In addition to the block database, the service maintains an in-memory peer database, tracking peers it receives / sends messages from /to.

Also, note how the Blockchain client is used in order to wait for the node State to change to RUNNING state. For more information on this, please refer to the State Management documentation.

2.1 Validator Integration

The Legacy service interacts with the Validator service to validate incoming transactions from the BSV network. This interaction can happen in two different configurations:

1. Local Validator:

   • When useLocalValidator=true (recommended for production)
   • The Validator is instantiated directly within the Legacy service
   • Direct method calls are used without network overhead
   • This provides the best performance and lowest latency

2. Remote Validator Service:

   • When useLocalValidator=false
   • The Legacy service connects to a separate Validator service via gRPC
   • Useful for development, testing, or specialized deployment scenarios
   • Has higher latency due to additional network calls

This configuration is controlled by the settings passed to GetValidatorClient() in daemon.go.

3. Data Model

When we announce a teranode block, the format is:

• Blockheader
• Block meta data (size, tx count etc etc)
• Coinbase TX (the actual payload / bytes of the coinbase TX itself)

• A slice of subtrees.

• Each subtree has a list of txid's, and to calculate the merkle root, you replace the coinbase placeholder with the txid of the coinbase transaction and then do the merkle tree calculation as normal. The result should match the merkle root in the block header.

4. Functionality

4.1. BSV to Teranode Communication

The overall cycle is:

1) An inventory (inv) notification is received, indicating that a new block or transaction is available from a BSV node. The Legacy Service processes this notification and requests the block or transaction data from the BSV node.

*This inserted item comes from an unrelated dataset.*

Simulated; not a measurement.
{"material": "amorphous Ge₂₇Te₄₀Se₃₃", "family": "infrared chalcogenide glasses", "design": {"base": "Te", "second": "Ge", "second_percent": 27, "third": "Se", "third_percent": 33, "fourth": null, "fourth_percent": 0}, "nominal_atomic_percent": {"Ge": 27.0, "Se": 33.0, "Te": 40.0}, "method": "One cell of this glass, which learned potentials quenched from the melt and DFT then relaxed. One cell's values scatter about the glass's. The melts were cooled under a load, which was chosen to bring six trial glasses near their measured densities. So fast a quench leaves more disorder than a real glass has, and the composition may really crystallise or unmix. VASP then calculated the cells in r²SCAN+rVV10 at one k-point, without spin. A cell counts as relaxed if no force is over 0.15 eV/Å. A learned potential proposes how the ions follow a strain or a field, and directions in which it slides are pinned. That can leave one cell's modulus a fifth too high. The moduli are Voigt's averages, an upper bound. Neighbours are counted within 0.4 Å of the sum of their covalent radii but not across four-membered rings, and their means are over the atoms. The mean bond length averages each kind of bond's median. The formation energy is from the elements' crystals and molecules, whose runs had their own cutoff and k-meshes, with no correction. The electrons' responses are plain r²SCAN's. The spectrum is of independent electrons on a finer mesh, with the empty bands raised by HSE06's shift. Tauc's line is fitted where α is 100,000 to 400,000 per cm. The index is at 1550 nm, from that spectrum alone. The index leaves out the defects' absorption, below the Tauc gap or under 0.25 eV in r²SCAN. A nearly gapless cell's index can be a fifth from the others'.", "check_against_measurements": {"summary": "Against measurements on chalcogenide films and glasses, this method's mean error, and its root-mean-square error in a change, were: density 3% low and 4% (32 cases, and 1 with no value); Young's modulus 14% low and 20% (32 cases); index 7% high and 11% (18 cases); dielectric constant κ 4% high and 24% (8 cases, and 2 with no value); Tauc gap 22% low and 29% (27 cases). Over amorphous materials of all sorts, they were 1% high and 2% for 50 bond lengths, and 1% high and 13% for 53 coordination numbers. Between like materials the Tauc gap did no better than predicting no change. There were too few cases to judge dielectric constant κ. No formation energy or thermal conductivity was compared.", "properties": {"density": {"bar": "met", "least_change_taken_as_resolved": "10%"}, "Young's modulus": {"bar": "missed, with an error in a change of 20%, against a bar of 13% and 44% for predicting no change", "least_change_taken_as_resolved": "22%"}, "refractive index": {"bar": "missed, with an error in a change of 11%, against a bar of 3.5% and 22% for predicting no change", "least_change_taken_as_resolved": "13%"}, "mean bond length": {"bar": "missed, with an error in a change of 2.7% among films, against a bar of 2% and 22% for predicting no change", "least_change_taken_as_resolved": "4%"}, "mean coordination number": {"bar": "missed, with an error in a change of 13% (15% among films), against a bar of 10% and 69% for predicting no change", "least_change_taken_as_resolved": "17%"}}, "failed": {"Tauc gap, between like materials": "an error in a change of 29%, against a bar of 9% and 24% for predicting no change"}}, "atoms_in_the_cell": {"Ge": 27, "Se": 33, "Te": 40}, "density_g_per_cm3": 4.977, "youngs_modulus_gpa": 21.127, "mean_coordination": 2.54, "mean_bond_length_angstrom": 2.541, "formation_energy_ev_per_atom": -0.059, "refractive_index": 3.602, "tauc_gap_ev": 0.785, "bulk_modulus_gpa": 15.033, "shear_modulus_gpa": 8.346, "hse06_gap_between_levels_at_gamma_ev": 0.722, "failures": ["It gave no response to a field. Its ε∞ was very uneven or far too large, as a level in the gap can make it, and is left out."], "structure_from_the_learned_potential": {"cubic_cell_side_angstrom": 14.716, "positions_angstrom": {"Ge": [[2.284, 3.26, 6.087], [4.88, 8.673, 3.456], [12.338, 12.595, 4.155], [4.318, 8.833, 10.399], [0.35, 3.286, 12.675], [6.438, 0.692, 12.908], [12.485, 7.934, 11.85], [0.806, 5.658, 0.874], [9.805, 3.998, 9.393], [12.154, 9.448, 6.311], [3.835, 10.795, 6.396], [13.67, 11.368, 14.324], [10.477, 10.943, 12.939], [9.51, 12.237, 6.165], [7.618, 4.423, 14.137], [11.705, 4.789, 12.233], [2.997, 4.336, 2.694], [7.148, 12.478, 12.22], [10.926, 12.511, 9.757], [4.783, 1.575, 4.248], [0.564, 14.385, 12.999], [9.612, 0.887, 7.822], [4.046, 12.746, 3.313], [14.41, 11.335, 11.92], [0.636, 1.172, 9.745], [5.368, 12.103, 8.877], [0.594, 13.185, 1.859]], "Se": [[8.239, 14.522, 11.654], [11.643, 13.254, 6.303], [3.42, 8.719, 5.453], [8.097, 13.835, 7.237], [1.781, 1.586, 13.631], [11.662, 10.213, 0.139], [13.806, 0.12, 11.214], [5.235, 13.364, 13.314], [9.672, 3.69, 11.761], [5.872, 14.205, 3.81], [11.176, 0.262, 9.46], [11.456, 6.701, 13.646], [6.14, 11.298, 6.765], [11.92, 3.388, 8.601], [3.262, 5.058, 4.915], [3.177, 11.083, 8.723], [1.13, 5.441, 13.224], [12.875, 10.286, 4.176], [2.516, 1.258, 4.892], [5.26, 14.407, 9.357], [10.812, 9.48, 11.086], [12.841, 3.008, 13.408], [4.728, 2.777, 2.153], [8.285, 11.189, 13.869], [6.942, 11.043, 10.329], [2.617, 12.462, 5.213], [13.695, 13.908, 0.116], [1.801, 12.453, 12.404], [0.674, 3.467, 10.337], [8.056, 2.481, 8.83], [0.814, 3.597, 2.081], [4.918, 10.838, 2.253], [11.263, 13.014, 12.212]], "Te": [[11.083, 1.71, 2.154], [7.592, 7.381, 12.983], [11.624, 4.432, 1.646], [9.517, 6.566, 8.916], [0.233, 8.824, 12.5], [9.936, 5.663, 3.353], [10.515, 13.163, 2.384], [13.662, 7.358, 1.512], [6.308, 2.615, 6.076], [14.454, 0.672, 7.381], [8.585, 11.783, 3.733], [6.838, 6.759, 8.259], [3.935, 10.008, 12.8], [14.7, 7.171, 4.146], [14.509, 3.594, 6.718], [9.993, 0.952, 14.442], [8.372, 1.945, 4.252], [0.513, 10.614, 1.589], [7.619, 8.104, 0.982], [4.828, 7.359, 12.782], [2.877, 14.273, 1.512], [14.269, 14.29, 3.938], [6.952, 6.187, 5.581], [2.795, 0.146, 8.521], [7.352, 5.527, 2.023], [4.918, 4.164, 13.763], [13.987, 9.53, 8.216], [7.41, 1.671, 0.472], [13.748, 12.09, 9.292], [9.753, 9.854, 7.262], [12.742, 5.962, 10.123], [3.541, 3.285, 8.368], [7.412, 8.7, 4.447], [3.223, 6.185, 8.05], [10.501, 2.555, 5.981], [12.355, 6.852, 5.636], [0.49, 6.424, 7.177], [5.433, 2.655, 11.548], [3.149, 6.668, 1.553], [1.964, 7.452, 10.306]]}}, "structure_relaxed_by_dft": {"cubic_cell_side_angstrom": 14.777, "positions_angstrom": {"Ge": [[2.275, 3.293, 6.129], [5.031, 8.635, 3.534], [12.166, 12.545, 3.967], [4.394, 8.863, 10.505], [0.291, 3.225, 12.774], [6.471, 0.757, 12.949], [12.745, 7.912, 11.811], [0.716, 5.643, 0.95], [9.843, 4.015, 9.548], [12.105, 9.615, 6.217], [3.873, 10.793, 6.457], [13.839, 11.266, 14.293], [10.678, 11.051, 12.889], [9.424, 12.378, 6.156], [7.53, 4.497, 14.217], [11.762, 4.854, 12.31], [2.949, 4.293, 2.767], [7.274, 12.599, 12.231], [11.05, 12.63, 9.763], [4.71, 1.53, 4.318], [0.585, 14.4, 13.069], [9.56, 0.969, 7.824], [4.047, 12.735, 3.381], [14.499, 11.336, 11.828], [0.766, 1.168, 9.822], [5.405, 12.162, 8.925], [0.623, 13.108, 1.811]], "Se": [[8.302, 14.693, 11.684], [11.542, 13.41, 6.083], [3.597, 8.679, 5.575], [8.035, 13.985, 7.251], [1.72, 1.552, 13.807], [11.748, 10.247, 0.059], [13.925, 0.136, 11.25], [5.354, 13.435, 13.358], [9.606, 3.922, 11.94], [5.844, 14.229, 3.944], [11.169, 0.331, 9.418], [11.765, 6.777, 13.722], [6.168, 11.367, 6.797], [12.029, 3.282, 9.029], [3.214, 5.11, 4.961], [3.252, 11.05, 8.812], [1.015, 5.396, 13.359], [12.154, 10.175, 3.911], [2.391, 1.31, 4.869], [5.168, 14.469, 9.409], [11.237, 9.668, 11.01], [12.794, 2.89, 13.314], [4.697, 2.75, 2.232], [8.449, 11.214, 13.767], [7.065, 11.176, 10.324], [2.585, 12.402, 5.255], [13.774, 13.81, 0.081], [1.838, 12.51, 12.498], [0.974, 3.428, 10.49], [8.08, 2.511, 8.972], [0.743, 3.591, 2.18], [4.819, 10.803, 2.297], [11.414, 13.176, 12.214]], "Te": [[11.057, 1.593, 2.116], [7.681, 7.382, 13.163], [11.646, 4.301, 1.549], [9.668, 6.54, 8.825], [0.426, 8.862, 12.554], [10.019, 5.515, 3.349], [10.281, 13.181, 2.277], [13.701, 7.391, 1.715], [6.215, 2.624, 6.135], [14.391, 0.715, 7.542], [8.407, 11.819, 3.77], [6.969, 6.732, 8.242], [4.082, 10.15, 12.858], [14.736, 7.202, 4.385], [14.562, 3.682, 6.715], [9.94, 0.898, 14.46], [8.299, 1.966, 4.26], [0.519, 10.534, 1.59], [7.779, 8.145, 1.138], [4.915, 7.492, 12.99], [2.887, 14.307, 1.626], [14.28, 14.033, 3.934], [6.935, 6.12, 5.565], [2.761, 0.056, 8.449], [7.444, 5.558, 2.114], [4.81, 4.23, 13.924], [14.387, 10.442, 7.283], [7.388, 1.691, 0.481], [13.953, 12.484, 9.09], [9.836, 10.079, 7.407], [12.863, 5.782, 10.102], [3.615, 3.283, 8.373], [7.645, 8.659, 4.444], [3.318, 6.128, 8.112], [10.382, 2.621, 5.925], [12.377, 6.978, 5.859], [0.485, 6.452, 7.496], [5.477, 2.792, 11.672], [3.08, 6.611, 1.588], [1.98, 7.507, 10.455]]}}, "run_times": ["melt and quench on a learned NEP in LAMMPS, and an anneal on PET-MAD-S 1.6, 6 runs (100 atoms): 973 to 1,367 s each on 4 vCPUs (AMD EPYC).", "r²SCAN+rVV10 relaxation in VASP, 6 runs (100 atoms): 712 to 3,127 s each on 16 vCPUs (AMD EPYC, Intel Xeon).", "r²SCAN response to a field in VASP, 3 runs (100 atoms): 3,538 to 6,524 s each on 16 vCPUs (AMD EPYC).", "r²SCAN+rVV10 force constants in VASP, 2 runs (100 atoms): 991 to 999 s each on 16 vCPUs (AMD EPYC).", "r²SCAN+rVV10 elastic constants in VASP, 6 runs (100 atoms): 867 to 2,982 s each on 16 vCPUs (AMD EPYC, Intel Xeon).", "HSE06 levels in VASP, 4 runs (100 atoms): 248 to 416 s each on 16 vCPUs (AMD EPYC).", "r²SCAN optical spectrum in VASP, 4 runs (100 atoms): 428 to 1,024 s each on 16 vCPUs (AMD EPYC, Intel Xeon).", "r²SCAN response to a field in VASP, with no result: 9,222 s on 16 vCPUs (AMD EPYC)."]}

2) When a new block is received from the BSV node, it is transformed into a Teranode subtree and block propagation format. The block hash is then sent to the Teranode network for further processing.

3) The Teranode network processes the block hash and requests the full block data from the Legacy Service. 3.1) Upon receipt of the full block data, Teranode will notice that it contains subtrees it is not aware of, and request them from the Legacy Service. 3.2) Upon receipt of the full subtree data, the list of transactions will be known, and will be requested from the Legacy Service. 3.3) With all the information now available, the block is then added to the Teranode blockchain.

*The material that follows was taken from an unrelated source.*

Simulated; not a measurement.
{"material": "amorphous SiO₂/largely crystalline HfO₂ with an oxide layer of 50% Ge and 50% La, at 3.6×10¹⁴ cations/cm²", "family": "thinner and thicker dipole layers between amorphous silica and largely crystalline hafnia", "design": {"dopant": "La", "codopant": "Ge", "share": 50, "cations": 4}, "added_cations_1e14_per_cm2": {"Ge": 1.81, "La": 1.81}, "method": "Learned potentials made this structure. NEP89 quenched the two films, and PET-MAD relaxed them, and then, with every mass set to 25 u, melted the middle of the stack at 5000 K, held it at 3200 K for 4.5 ps, cooled it to 1400 K in 9 ps and then to 100 K, and relaxed it. r²SCAN at 500 eV (PAW, Γ point, dipole correction) then relaxed it for up to 12 steps, towards 0.12 eV/Å. Atoms tagged 0 stayed where the potentials put them, and those tagged 2 moved as one body. The undoped stacks' and crystalline oxides' values were calculated beforehand in the DFT code, with the same PAW files. A threshold shift is the vacuum step of a blank, which is the same stack with a layer of HfO₂, less this stack's. The blank's layer has as many cations as this one. What HSE06 adds to the blank is taken from a blank with eight. No cell was tested for whether bonds still join the silica to the hafnia.", "check_against_measurements": "At this dose the method failed its check. With La, Al and Y, mean shifts from the blank were 0.165 V off, where predicting no shift gives 0.166, though the three came out in the measured order. From the stack with no layer, which wasn't the check's zero, they were 0.05 V off. The measured values were interpolated or scaled from other doses, and the other elements and quantities are unchecked at this one. No measured shift was compared for Ge. Measured with La alone, in other stacks: −55 mV for each 10¹⁴/cm² (Suarez-Segovia et al., IEEE Electron Device Letters), and −0.35 V from a cap of unknown dose (Sato et al., VLSI Symposium 2008).", "limits": "There is no silicon channel, gate metal or fixed charge, and the layer was put at the interface by hand. The potentials have no explicit long-range electrostatics. PET-MAD's energies favour large dipoles more than r²SCAN's do, so it probably exaggerates differences between layers. The slab's free faces can set its gap. The melt's height is fixed by an assumed volume for each oxide, which the added thickness mostly repeats.", "note": "This is one small glass. Its step scatters from glass to glass by 0.6 to 1.2 V, depending on the layer, so only the mean of many is a prediction. A state's shares are as the DFT code divides it among the atoms, and another division would give other shares.", "zero_of_the_shifts": "The blank only adds HfO₂ to HfO₂, which should shift nothing, yet its vacuum step lies 0.21 ± 0.05 V from that of the stack with no layer, for an unknown cause. So the zero of these shifts is unsure by about that much, and those from the blank were mostly more negative than the measured ones.", "threshold_shift_of_all_cells_V": {"mean": -0.225, "standard_error": 0.069, "cells": 127, "mean_from_the_stack_with_no_layer": -0.007}, "left_out_of_the_mean_because": "the gap was under 0.2 eV", "r2SCAN": {"vacuum_step_hafnia_less_silica_eV": -0.934, "slab_gap_eV": 0.009, "highest_filled_state_shares": {"O": 0.72, "Si": 0.02, "Hf": 0.02, "Ge": 0.24, "La": 0.0}, "lowest_empty_state_shares": {"O": 0.78, "Si": 0.01, "Hf": 0.03, "Ge": 0.17, "La": 0.01}, "threshold_shift_V": -0.255, "largest_force_left_eV_per_angstrom": 0.1, "dopants": {"Ge": {"effective_coordination_number": 3.29, "oxygen_bond_angstrom": 1.786, "share_of_its_oxygens_on_Si": 0.43, "share_of_its_oxygens_on_Hf": 0.43}, "La": {"effective_coordination_number": 3.91, "oxygen_bond_angstrom": 2.254, "share_of_its_oxygens_on_Si": 0.71, "share_of_its_oxygens_on_Hf": 0.14}}, "Si_O_Si_bridges": 40, "oxygens_on_one_Si": 16, "O_O_bonds": 0}, "structure_from_the_learned_potentials": {"cell_angstrom": [10.5, 10.5, 28.0], "elements": "O O Si O O O O O O O Si O O O Si Si O O Si Si O O Si Si O O Si O Si Si O Si Si Si Si Si O Si Si O Si O Si O O O O O Si O O O O O O Si O O O O O O O Si O O Si O O O O O O Hf Hf Hf O O O Hf O O O O O Hf O O O Hf Hf Hf O O O Hf O O O O O Hf O O O O O O O Hf O O O O Hf O Hf O O Hf Hf O O O Hf O O O O O Hf O Hf Hf Hf Hf O Hf O O O Hf O Hf Ge O La Ge O O O O O O La", "tags": "10100010110100101111011010000011100011111111101011110000100000100001011122112221211122111112122221211212212122121111121221112222222111121112222111111111111", "positions_angstrom": [[8.595, 8.849, 10.12], [10.096, 2.97, 6.188], [1.501, 9.845, 11.38], [10.276, 7.886, 8.311], [8.275, 9.634, 7.668], [0.673, 5.413, 7.43], [7.821, 3.368, 10.386], [6.567, 9.819, 5.523], [1.176, 6.44, 9.889], [3.806, 1.755, 11.147], [7.968, 6.648, 6.537], [5.968, 3.422, 15.5], [10.433, 0.871, 7.733], [6.603, 4.826, 8.529], [6.835, 4.586, 14.718], [10.237, 1.318, 6.178], [3.772, 4.495, 12.782], [7.201, 2.456, 17.48], [0.486, 2.012, 12.483], [0.523, 8.964, 13.883], [8.426, 7.992, 5.681], [1.754, 5.89, 12.457], [5.054, 5.286, 12.21], [3.906, 7.888, 8.087], [4.704, 6.855, 11.803], [9.047, 0.356, 5.554], [1.273, 0.52, 8.564], [5.052, 3.951, 6.708], [8.095, 9.594, 6.055], [8.754, 8.41, 8.62], [5.491, 4.46, 10.89], [4.284, 8.364, 11.208], [3.195, 2.536, 9.914], [2.573, 0.771, 6.024], [4.541, 2.48, 7.158], [5.128, 10.182, 6.188], [0.39, 9.039, 12.258], [2.367, 4.404, 11.962], [8.255, 8.694, 14.94], [8.378, 4.129, 14.498], [6.901, 4.686, 10.1], [5.485, 9.297, 11.714], [1.756, 6.25, 14.136], [2.693, 4.04, 10.411], [0.623, 7.408, 14.232], [2.347, 10.496, 7.459], [10.429, 1.902, 14.038], [4.578, 6.407, 7.938], [9.445, 3.438, 10.25], [10.162, 4.644, 11.011], [7.59, 5.98, 10.696], [9.984, 2.165, 11.172], [7.896, 7.128, 8.106], [5.435, 1.147, 6.87], [3.135, 2.264, 6.362], [9.962, 4.317, 7.15], [1.458, 3.281, 12.613], [4.354, 2.448, 8.765], [2.32, 7.533, 7.848], [6.473, 6.124, 6.18], [8.878, 5.3, 6.427], [1.109, 0.936, 5.343], [4.203, 8.35, 9.598], [0.96, 6.769, 8.324], [9.624, 3.639, 8.597], [4.681, 8.892, 7.074], [5.628, 5.337, 7.331], [1.851, 1.887, 9.23], [3.78, 10.468, 5.264], [9.626, 9.596, 14.528], [3.037, 6.82, 14.913], [1.167, 9.955, 9.795], [5.534, 5.697, 20.725], [6.789, 2.195, 22.306], [8.967, 2.239, 18.245], [6.836, 1.111, 15.642], [8.257, 5.699, 20.912], [5.535, 2.195, 20.724], [5.497, 0.446, 22.681], [10.103, 3.998, 15.4], [5.495, 7.452, 22.681], [0.492, 9.669, 17.295], [4.638, 0.724, 14.756], [9.553, 7.384, 18.988], [0.242, 3.947, 22.673], [9.373, 7.447, 21.2], [2.874, 9.024, 11.693], [8.644, 8.088, 16.415], [10.364, 2.445, 16.723], [5.308, 9.251, 18.486], [0.15, 0.575, 15.771], [6.791, 9.194, 22.306], [5.415, 7.729, 17.032], [3.009, 2.198, 20.921], [5.537, 9.192, 20.723], [9.371, 3.947, 21.198], [0.243, 0.446, 22.674], [6.812, 5.234, 18.375], [8.259, 9.196, 20.913], [3.879, 7.883, 19.05], [1.509, 9.992, 14.634], [4.121, 7.45, 21.211], [8.226, 7.562, 13.846], [7.938, 7.445, 22.73], [2.683, 3.947, 22.733], [4.161, 5.208, 17.024], [5.495, 3.949, 22.682], [2.673, 1.568, 16.707], [7.936, 3.947, 22.725], [1.534, 9.196, 22.306], [1.487, 0.669, 19.085], [0.241, 7.447, 22.674], [7.083, 1.62, 13.801], [3.911, 0.176, 19.131], [3.471, 6.97, 16.9], [1.216, 4.891, 14.791], [2.516, 2.324, 18.636], [0.285, 5.691, 20.717], [9.797, 5.278, 16.835], [1.535, 5.695, 22.305], [6.79, 5.697, 22.306], [1.693, 7.049, 17.945], [4.27, 3.303, 18.896], [1.557, 4.012, 18.508], [9.372, 0.448, 21.2], [3.007, 9.2, 20.921], [2.682, 0.448, 22.736], [3.007, 5.699, 20.919], [0.282, 2.195, 20.719], [7.938, 0.446, 22.728], [4.123, 0.448, 21.212], [9.106, 0.448, 19.122], [9.187, 9.181, 18.131], [2.144, 9.385, 18.756], [7.186, 6.836, 17.346], [4.123, 3.95, 21.209], [8.726, 0.494, 16.53], [5.607, 3.962, 17.556], [5.452, 0.335, 17.101], [0.284, 9.192, 20.719], [8.255, 2.196, 20.912], [1.536, 2.197, 22.305], [2.681, 7.447, 22.734], [0.336, 5.59, 18.521], [3.854, 0.356, 16.244], [7.218, 8.694, 18.489], [5.341, 1.029, 12.576], [10.426, 6.406, 11.203], [1.465, 0.783, 12.092], [3.267, 9.32, 16.956], [6.993, 9.664, 14.979], [6.825, 5.843, 15.719], [9.414, 3.961, 19.116], [6.212, 5.159, 13.316], [7.491, 7.884, 11.786]]}, "structure_after_r2SCAN": {"cell_angstrom": [10.5, 10.5, 28.0], "elements": "O O Si O O O O O O O Si O O O Si Si O O Si Si O O Si Si O O Si O Si Si O Si Si Si Si Si O Si Si O Si O Si O O O O O Si O O O O O O Si O O O O O O O Si O O Si O O O O O O Hf Hf Hf O O O Hf O O O O O Hf O O O Hf Hf Hf O O O Hf O O O O O Hf O O O O O O O Hf O O O O Hf O Hf O O Hf Hf O O O Hf O O O O O Hf O Hf Hf Hf Hf O Hf O O O Hf O Hf Ge O La Ge O O O O O O La", "tags": "10100010110100101111011010000011100011111111101011110000100000100001011122112221211122111112122221211212212122121111121221112222222111121112222111111111111", "positions_angstrom": [[8.592, 8.81, 10.137], [10.096, 2.97, 6.188], [1.352, 9.772, 11.355], [10.276, 7.886, 8.311], [8.275, 9.634, 7.668], [0.673, 5.413, 7.43], [7.76, 3.372, 10.373], [6.567, 9.819, 5.523], [1.182, 6.459, 9.903], [3.66, 1.823, 11.16], [7.968, 6.648, 6.537], [5.653, 3.357, 15.328], [10.433, 0.871, 7.733], [6.603, 4.826, 8.529], [6.606, 4.543, 14.692], [10.237, 1.318, 6.178], [3.634, 4.537, 12.751], [6.893, 2.429, 17.354], [0.378, 1.961, 12.44], [0.274, 8.874, 13.825], [8.426, 7.992, 5.681], [1.555, 5.838, 12.376], [4.927, 5.324, 12.193], [3.906, 7.888, 8.087], [4.571, 6.871, 11.754], [9.047, 0.356, 5.554], [1.273, 0.52, 8.564], [5.052, 3.951, 6.708], [8.095, 9.594, 6.055], [8.754, 8.41, 8.62], [5.441, 4.5, 10.899], [4.141, 8.371, 11.192], [3.15, 2.564, 9.864], [2.573, 0.771, 6.024], [4.541, 2.48, 7.158], [5.128, 10.182, 6.188], [0.219, 8.907, 12.175], [2.279, 4.341, 11.899], [7.987, 8.652, 14.846], [8.131, 4.098, 14.399], [6.857, 4.705, 10.108], [5.327, 9.323, 11.695], [1.512, 6.188, 14.103], [2.624, 4.082, 10.338], [0.336, 7.302, 14.146], [2.347, 10.496, 7.459], [10.274, 1.886, 13.969], [4.578, 6.407, 7.938], [9.371, 3.41, 10.213], [10.096, 4.603, 11.042], [7.592, 5.978, 10.71], [9.908, 2.135, 11.108], [7.896, 7.128, 8.106], [5.435, 1.147, 6.87], [3.135, 2.264, 6.362], [9.962, 4.317, 7.15], [1.391, 3.202, 12.526], [4.354, 2.448, 8.765], [2.32, 7.533, 7.848], [6.473, 6.124, 6.18], [8.878, 5.3, 6.427], [1.109, 0.936, 5.343], [4.149, 8.39, 9.588], [0.96, 6.769, 8.324], [9.624, 3.639, 8.597], [4.681, 8.892, 7.074], [5.628, 5.337, 7.331], [1.814, 1.902, 9.208], [3.78, 10.468, 5.264], [9.386, 9.535, 14.44], [2.778, 6.799, 14.84], [1.104, 9.936, 9.767], [4.976, 5.7, 20.553], [6.231, 2.198, 22.134], [8.668, 2.234, 18.136], [6.618, 1.03, 15.664], [7.699, 5.702, 20.74], [4.976, 2.199, 20.552], [4.939, 0.45, 22.509], [9.861, 3.91, 15.273], [4.937, 7.455, 22.509], [0.138, 9.565, 17.181], [4.101, 0.576, 14.408], [8.872, 7.283, 18.767], [-0.316, 3.951, 22.501], [8.815, 7.451, 21.028], [2.707, 8.932, 11.677], [8.285, 8.046, 16.319], [10.083, 2.405, 16.638], [4.853, 9.273, 18.293], [-0.022, 0.54, 15.707], [6.233, 9.197, 22.134], [5.073, 7.602, 17.03], [2.451, 2.202, 20.749], [4.979, 9.196, 20.551], [8.813, 3.951, 21.026], [-0.315, 0.45, 22.502], [6.321, 5.225, 18.427], [7.701, 9.2, 20.741], [3.414, 7.888, 18.902], [1.287, 9.876, 14.564], [3.563, 7.454, 21.039], [7.987, 7.505, 13.759], [7.38, 7.449, 22.558], [2.125, 3.951, 22.561], [3.745, 5.105, 16.905], [4.937, 3.953, 22.51], [2.079, 1.314, 16.445], [7.378, 3.951, 22.553], [0.976, 9.2, 22.134], [1.007, 0.652, 18.938], [-0.317, 7.451, 22.502], [6.932, 1.603, 13.864], [3.426, 0.205, 18.937], [3.118, 6.906, 16.867], [0.999, 4.798, 14.673], [2.1, 2.21, 18.42], [-0.273, 5.695, 20.545], [9.54, 5.204, 16.665], [0.977, 5.698, 22.133], [6.232, 5.701, 22.134], [1.274, 7.012, 17.854], [3.902, 3.172, 18.622], [1.188, 3.948, 18.441], [8.814, 0.452, 21.028], [2.448, 9.203, 20.749], [2.124, 0.451, 22.564], [2.449, 5.702, 20.747], [-0.276, 2.199, 20.547], [7.38, 0.449, 22.556], [3.565, 0.452, 21.04], [8.659, 0.447, 18.987], [8.79, 9.204, 18.001], [1.718, 9.346, 18.588], [6.907, 6.816, 17.444], [3.565, 3.953, 21.037], [8.474, 0.453, 16.439], [5.301, 3.964, 17.37], [4.966, 0.337, 16.829], [-0.274, 9.196, 20.547], [7.697, 2.2, 20.74], [0.978, 2.2, 22.133], [2.123, 7.451, 22.562], [-0.052, 5.523, 18.401], [3.386, 0.214, 15.912], [6.79, 8.879, 18.264], [5.227, 1.04, 12.52], [10.506, 6.303, 11.208], [1.295, 0.682, 12.101], [2.938, 9.215, 16.812], [6.722, 9.631, 14.843], [6.576, 5.621, 15.893], [8.957, 4.001, 18.948], [6.023, 5.278, 13.351], [7.28, 7.915, 11.724]]}, "run_times": ["melt and quench of 2 cells with the learned potential PET-MAD, 64 runs (155 atoms): 2,180 to 5,433 s each on 4 vCPUs (AMD EPYC, Intel Xeon).", "r²SCAN relaxation, 128 runs (155 atoms): 104 to 811 s each on 16 vCPUs (AMD EPYC, Intel Xeon).", "HSE06 single point, 4 runs (155 atoms): 494 to 588 s each on 16 vCPUs (AMD EPYC)."]}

In the next sections, we will detail the steps involved.

4.1.1. Receiving Inventory Notifications

In the Bitcoin network, an "inv" message is a component of the network's communication protocol, used to indicate inventory. The term "inv" stands for inventory, and these messages are utilized by nodes to inform other nodes about the existence of certain items, such as blocks and transactions, without transmitting the full data of those items. This mechanism is crucial for the efficient propagation of information across the network, helping to minimize bandwidth usage and improve the overall scalability of the system.

The primary purpose of an inv message is to advertise the availability of specific data objects, like new transactions or blocks, to peer nodes. It allows a node to broadcast to its peers that it has something of interest, which the peers might not yet have. The peers can then decide whether they need this data based on the inventory vectors provided in the inv message and request the full data using a "getdata" message if necessary.

An inv message consists of a list of inventory vectors, where each vector specifies the type and identifier of a particular item. The structure of an inventory vector is as follows:

• Type: This field indicates the type of item being advertised. It could represent a block, a transaction, or other data types defined in the protocol.
• Identifier: This is a hash that uniquely identifies the item, such as the hash of a block or a transaction.

There are several types of inventory that can be advertised using inv messages, including but not limited to:

• Transaction: Indicates the presence of a new transaction.
• Block: Signifies the availability of a new block.
• Filtered Block: Used in connection with Bloom filters to indicate a block that matches the filter criteria, allowing lightweight clients to download only a subset of transactions.

Inv messages are critical in the data dissemination process within the Bitcoin network.

1. Broadcasting New Transactions: When a node receives or creates a new transaction, it broadcasts an inv message containing the transaction's hash to its peers, signaling that this transaction is available.
2. Announcing New Blocks: Similarly, when a node learns about a new block (whether by mining it or receiving it from another node), it uses an inv message to announce this block to its peers.
3. Data Request: Upon receiving an inv message, a node can send a "getdata" message to request the full data for any items it does not already have but is interested in obtaining.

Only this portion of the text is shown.